Publication: Monitor Volume: 7 Issue: 172

Armenian assessments of Russian President Vladimir Putin’s visit buttress the conclusion that the country’s leadership is sliding more deeply into dependency on Russia. Among these assessments, two stand out because they come from major political figures, on opposite sides of the political spectrum, who impart inside information while applauding the official tilt toward Moscow.

One of these is former Prime Minister (1999-2000) Aram Sarkisian, an openly pro-Moscow figure and staunch opponent of President Robert Kocharian, by whom he was dismissed in a power struggle. Sarkisian now feels vindicated by Kocharian’s recent steps to strengthen relations with Russia. In an interview with the Yerevan liberal daily Aravot, Sarkisian notes that some of the steps he had tried to push through last year while still prime minister–steps for which he was branded pro-Russian (by Kocharian himself, among others)–Kocharian has now taken.

Sarkisian recalls that he had proposed turning over shares in the Metsamor nuclear power plant and a number of leading Armenian industrial enterprises to Russia in payment for Armenia’s debts. Furthermore, he and then Defense Minister Vagharshak Harutiunian made an agreement of intent with their Russian counterparts to transfer 50-percent shares in Armenia’s defense-related enterprises to Russia for debt settlement. Sarkisian goes on to recall that his government last year sought to include Russian companies in the privatization tender for Armenia’s electricity distribution networks.
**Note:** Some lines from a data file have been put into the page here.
Properties predicted by machine learning for real and hypothetical materials

Within ML-r2SCAN with HSE06 band edges, boron at the silicon position (BSi) in titanite-type CaAlSiO4F (in the growth that favours it most) (remark: further charges may be stable) is found to have an energy of defect formation with the Fermi level at the gap centre of 0.76 eV.
Within ML-r2SCAN with HSE06 band edges, manganese at the nickel position (MnNi) in Ta2Ni3S8 (space group Pbam) (in the growth that favours it most) (remark: further charges may be stable) is found to have an energy of defect formation with the Fermi level at the gap centre of 0.18 eV.
Within an ML model of the study of a defect (r2SCAN, against HSE06's band edges), Na on Cd's site in CdBeSi2P4 (space group I-4) (remark: further charges may be stable) is found to have a ΔE_f of the defect at midgap under optimal growth conditions for its formation of 1.29 eV.
Within ML-r2SCAN with HSE06 band edges, P vacancy in Mg5Ga2PWN9 (space group P21) (in the growth that favours it most) (remark: further charges may be stable) is found to have an energy of defect formation with the Fermi level at the gap centre of 6.77 eV.
Within ML-r2SCAN with HSE06 band edges, carbon at the arsenic position (CAs) in TaRuAs (space group F-43m) (in the growth that favours it most) (remark: further charges may be stable) is found to have an energy of defect formation with the Fermi level at the gap centre of 5.51 eV.
Within ML-r2SCAN with HSE06 band edges, zirconium at the scandium position (ZrSc) in MgSc2Se4 (space group Fd-3m) (in the growth that favours it most) (remark: further charges may be stable) is found to have an energy of defect formation with the Fermi level at the gap centre of -0.32 eV.
Within ML-r2SCAN with HSE06 band edges, aluminum at the silicon position (AlSi) in SiC (space group P6_3mc) (in the growth that favours it most) (remark: further charges may be stable) is found to have an energy of defect formation with the Fermi level at the gap centre of 0.66 eV.
Interstitial H in MgZnSeS (space group P3m1) (in the growth that favours it most) was studied in ML-r2SCAN with HSE06 band edges (remark: further charges may be stable), where its energy of defect formation with the Fermi level at the gap centre equals 1.81 eV.
A strontium-site vacancy (VSr) in Sr2BN2F (space group Pnma) (in the growth that favours it most) was studied in ML-r2SCAN with HSE06 band edges (remark: further charges may be stable), where its energy of defect formation with the Fermi level at the gap centre equals 3.37 eV.
An oxygen-site vacancy (VO) in Pb2ZrTiO6 (space group I4mm) (in the growth that favours it most) was studied in ML-r2SCAN with HSE06 band edges (remark: further charges may be stable), where its energy of defect formation with the Fermi level at the gap centre equals 0.37 eV.
Within ML-r2SCAN with HSE06 band edges, Pb on Bi's site in BiCuPdSe3 (space group P212121) (in the growth that favours it most) (remark: further charges may be stable) is found to have an energy of defect formation with the Fermi level at the gap centre of 0.32 eV.
F on O's site in BiAsO3 (space group P21/c) (in the growth that favours it most) was studied in ML-r2SCAN+rVV10 with HSE06 band edges (remark: further charges may be stable), where its energy of defect formation with the Fermi level at the gap centre equals 0.41 eV.
Within ML-r2SCAN with HSE06 band edges, yttrium at the magnesium position (YMg) in MgWO4 (space group P2/c) (in the growth that favours it most) (remark: further charges may be stable) is found to have an energy of defect formation with the Fermi level at the gap centre of -0.55 eV.
Within ML-r2SCAN+rVV10 with HSE06 band edges, interstitial H in YSbSe3 (space group P21/m) (in the growth that favours it most) (remark: further charges may be stable) is found to have an energy of defect formation with the Fermi level at the gap centre of 1.49 eV.
Within ML-r2SCAN+rVV10 with HSE06 band edges, Al vacancy in GaAlSb2 (space group R3m) (in the growth that favours it most) (remark: further charges may be stable) is found to have an energy of defect formation with the Fermi level at the gap centre of 2.09 eV.
Within ML-r2SCAN with HSE06 band edges, Ga vacancy in FeGa3 (space group P42/mnm) (in the growth that favours it most) (remark: further charges may be stable) is found to have an energy of defect formation with the Fermi level at the gap centre of 1.93 eV.
Interstitial H in SrHfO3 (space group Pnma) was studied in an ML model of the study of a defect (r2SCAN, against HSE06's band edges) (remark: further charges may be stable), where its ΔE_f of the defect at midgap under optimal growth conditions for its formation equals 1.12 eV.
Lithium at the zinc position (LiZn) in Zn2OS (space group I-42d) (in the growth that favours it most) was studied in ML-r2SCAN with HSE06 band edges (remark: further charges may be stable), where its energy of defect formation with the Fermi level at the gap centre equals 0.80 eV.
Within an ML model of the study of a defect (r2SCAN+rVV10, against HSE06's band edges), Al on Bi's site in NaAg2Bi3S6 (space group C2/m) (remark: further charges may be stable) is found to have a ΔE_f of the defect at midgap under optimal growth conditions for its formation of 0.88 eV.
Within ML-r2SCAN+rVV10 with HSE06 band edges, a bismuth-site vacancy (VBi) in Y4AgBiS8 (space group P-1) (in the growth that favours it most) (remark: further charges may be stable) is found to have an energy of defect formation with the Fermi level at the gap centre of 1.02 eV.
A phosphorus-on-yttrium antisite (PY) in Y2Mg6HgAs3P7 (space group P1) (in the growth that favours it most) was studied in ML-r2SCAN+rVV10 with HSE06 band edges (remark: further charges may be stable), where its energy of defect formation with the Fermi level at the gap centre equals 1.83 eV.
Copper at the aluminum position (CuAl) in CaAlMo2S4 (space group Pnnm) (in the growth that favours it most) was studied in ML-r2SCAN+rVV10 with HSE06 band edges (remark: further charges may be stable), where its energy of defect formation with the Fermi level at the gap centre equals 0.63 eV.
Within ML-r2SCAN+rVV10 with HSE06 band edges, bismuth at the silicon position (BiSi) in InSi2P (space group Pmn2_1) (in the growth that favours it most) (remark: further charges may be stable) is found to have an energy of defect formation with the Fermi level at the gap centre of 1.48 eV.
Fluorine at the sulfur position (FS) in AuRu(SO4)2 (space group P-1) (in the growth that favours it most) was studied in ML-r2SCAN with HSE06 band edges (remark: further charges may be stable), where its energy of defect formation with the Fermi level at the gap centre equals 3.34 eV.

Kocharian opposed all of these moves last year, only to take them himself and seal agreements with Putin last week.

Sarkisian applauds his rival’s steps. “I see an unequivocally positive development here…. I know what the World Bank, the European Union and the United States will say about this.” Indeed during Sarkisian’s prime ministerial tenure, the Western governments and the World Bank had opposed his prescriptions and staked their hopes on Kocharian. That political battle was, however, only one aspect of the power struggle between the Sarkisian and Kocharian camps.
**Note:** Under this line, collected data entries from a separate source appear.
* lanthanum aluminate/lanthanum gallate heterojunction on SrTiO3(001): an ML model of a dielectric-dependent hybrid+SOC (remark: this method failed a lab check) conduction band step from the first layer to the second layer 0.2 eV
* In2O3 [Pbcn], As on O's site: ML-r2SCAN with HSE06 band edges (remark: further charges may be stable) ε(0/-) − E_v 2.4 eV
* Ge2InTaN4 [Pmn21], (010) surface, from the bulk band edges: ML-DFT (r2SCAN) VBM depth below vacuum 5.0 eV
* ZrBa2O4 [#139], interstitial Br atom (Br_i): an ML model of the study of a defect (r2SCAN, against HSE06's band edges) (remark: further charges may be stable) energy of formation of the defect with the Fermi energy at the gap centre, in the growth limit that favours it 4.1 eV
* Fm-3m VH2(110) on Fm-3m MgO(100): ML-r2SCAN+rVV10 with HSE06 band edges (remark: this method failed a lab check) φ_Bn 2.8 eV
* MgBiSe3 in bilayer form: ML-r2SCAN+rVV10 (remark: this method failed a lab check) separation energy per unit area 0.32 J/m^2
* Im-3m W(110) on Immm Na2PtO2(001): ML-r2SCAN+rVV10 (remark: this method failed a lab check) work of separation per unit area 0.8 J/m^2
* film of zinc (0001) on indium oxide (110) (bixbyite type): ML-r2SCAN+rVV10 (remark: this method failed a lab check) interface separation energy 1.2 J/m^2
* Ca3Pd7Ga4 [C2/m], (10-1) surface: ML-RPBE ΔE_N (RPBE) 0.6 eV
* VTiN2 [#123]: ML-DFT (r2SCAN) mean linear CTE at 300 K 7 ppm/K
* Y6TeAs4Se [#187]: ML-r2SCAN+rVV10 G-modulus 53 GPa
* non-crystalline Ge5Sb23Se72: ML-r2SCAN with HSE06's shift (remark: a learned potential made the glass; this method failed a lab check) estimated optical band gap (Tauc) 1.3 eV
* Ga3LiNa2SbTe6As3 [#2]: ML-r2SCAN+rVV10 estimated VBM–CBM gap 1.2 eV
* orthorhombic CsS (010) on top of ferroelectric orthorhombic hafnium oxide (100): ML-r2SCAN+rVV10 with HSE06 band edges valence band step from the substrate to the film 2.8 eV
* hcp thallium (0001) contact on tetragonal XeIF7 (001): ML-r2SCAN+rVV10 with HSE06 band edges (remark: this method failed a lab check) φ_Bn 1.1 eV
* K2CoCr4O14·2H2O [#2]: ML-r2SCAN+U and HSE06 static dielectric constant ε_0 6.0
* SrCuTi2O6 [Amm2], (100) surface: ML-r2SCAN+rVV10 VBM depth below vacuum 5.1 eV
* In5PdTb (112) [#123]: an ML model of the study of adsorption in HSE06 (starting from r2SCAN+rVV10's structures) sulfur adsorption energy calculated with the HSE06 hybrid functional -1.3 eV
* Cd3MgS4 [#38], Cd self-interstitial (Cd_i): ML-hybrid DFT (HSE06) (remark: further charges may be stable) ε(+/0) − E_v 2.4 eV
* amorphous Ag16Ge8Te76: ML-r2SCAN+rVV10 (remark: a learned potential made the glass) mass density 6.3 g cm⁻³
* Ti2CaN3 (011) [#71]: an ML model of the study of adsorption in HSE06+D4 (starting from r2SCAN's structures) E_ads of OH (HSE06+D4) -1.9 eV
* amorphous Ga54Ce27Al19 oxide: an ML model of a learned potential mass density 4.0 g cm⁻³
* MnNiCu2O4 [#10], for T = 300 K: ML-r2SCAN+U lattice thermal conductivity without isotope scattering 26 W/m·K
* Be2PoS [I-42d]: ML-DFT (r2SCAN) high-frequency dielectric constant ε_∞ (r2SCAN) 7.0
* C6H5ON2Cl [P21/c]: ML-r2SCAN+rVV10 enthalpy of formation -0.2 eV atom⁻¹
* GeSiSb2As2 [#62]: ML-DFT (r2SCAN) static dielectric constant ε_0 13
* monolayer GeSe on Mo(110): ML-r2SCAN+rVV10 with HSE06 band edges (remark: this method failed a lab check) φ_Bn 1.0 eV
* non-crystalline Si19Sb7Te74: ML-hybrid DFT (HSE06) (remark: a learned potential made the glass) estimated band gap (tail states excluded) 1.5 eV
* GaP/In0.0625Al0.1875Ga0.75As0.875Sb0.125 on GaP(001): ML-HSE06+SOC (remark: this method failed a lab check) conduction band step from the first layer to the second layer -0.2 eV
* non-crystalline Ge10As22Te22Se46: ML-r2SCAN+D3 (remark: a learned potential made the glass) estimated band gap (tail states excluded) 1.4 eV
* ZnSiSb2 [I-42d], (101) surface: an ML model of the study of adsorption in HSE06 (starting from r2SCAN's structures) sulfur adsorption energy calculated with the HSE06 hybrid functional -0.8 eV
* MnRb2GeO4 [#7]: ML-DFT (r2SCAN) (remark: without LO-TO splitting) maximum zone-center phonon frequency (no LO-TO splitting) 796 cm-1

Their rivalry continues, however. Indeed, it escalated when Sarkisian launched his Hanrapetutiun [Republic] Party just prior to Putin’s September 14-15 visit. The party, and Sarkisian personally, accuse Kocharian of “protecting the terrorists” responsible for the October 1999 carnage in Armenia’s parliament building. Such an accusation only indicates the depth of their antagonism. But it does not prevent Sarkisian from endorsing Kocharian’s turn toward Moscow.

Vahan Hovhanissian, chairman of the defense and national security commission of the Armenian parliament, is equally supportive for similar reasons, though from a quite different part of the political spectrum. Hovhanissian is the most influential leader in Armenia of the diaspora-based Dashnaksutiun (Armenian Revolutionary Federation), whose relationship with Kocharian is that of a conditional and sometimes critical ally. In an interview with the Yerevan nationalist daily Hayots Ashkar, Hovhanissian applauds Kocharian’s steps to strengthen relations with Russia on parallel tracks, the economic and the military, as demonstrated during Putin’s visit.

Hovhanissian maintains that “both sides realize that the military alliance built on geopolitical interests might not be strong enough, unless reinforced by mutually advantageous economic cooperation.” He confirms that, during Putin’s visit, “Armenia has been given the papers” for joining the Eurasian Economic Community (EAEC, the successor to the CIS Customs Union). And he claims that “authoritative economists consider that Armenia and other CIS countries will find it to their advantage to join this union.” This statement seems to signal that the ARF is poised to press, from within Yerevan’s leading circles, for Armenia to enter the EAEC.

He similarly applauds the Armenian government’s decision to enlarge the land areas at the disposal of Russia’s military bases for troop stationing and exercises. Those areas are located near the border with Turkey. The legal documents on that transaction formed part of a package on military cooperation, signed during Putin’s visit by Defense Ministers Sergei Ivanov and Serge Sarkisian. According to Hovhanissian, Armenia agreed to enlarging the Russian base areas because “Georgia and Azerbaijan have expanded their military cooperation with Turkey to such an extent that Armenia can not remain indifferent…. They are developing relations with Turkey, a NATO member and a direct enemy of Armenia.”

Close relations with Russia, Hovhanissian believes, should enable Armenia to resolve the conflict with Azerbaijan on its own terms. “The only compromise possible on Karabakh should reflect the results of war,” he asserts, alluding to areas held by Armenian forces beyond Karabakh since the 1994 ceasefire. The ARF is one of several political forces in Yerevan urging, directly or indirectly, that Armenia retain more than the Lachin corridor outside Karabakh proper under an eventual peace settlement. This political consideration has for some time limited Kocharian’s elbow room in pursuing a compromise with Azerbaijan on Karabakh (Aravot, September 18; Hayots Ashkar, September 19; see the Monitor, September 6, 19).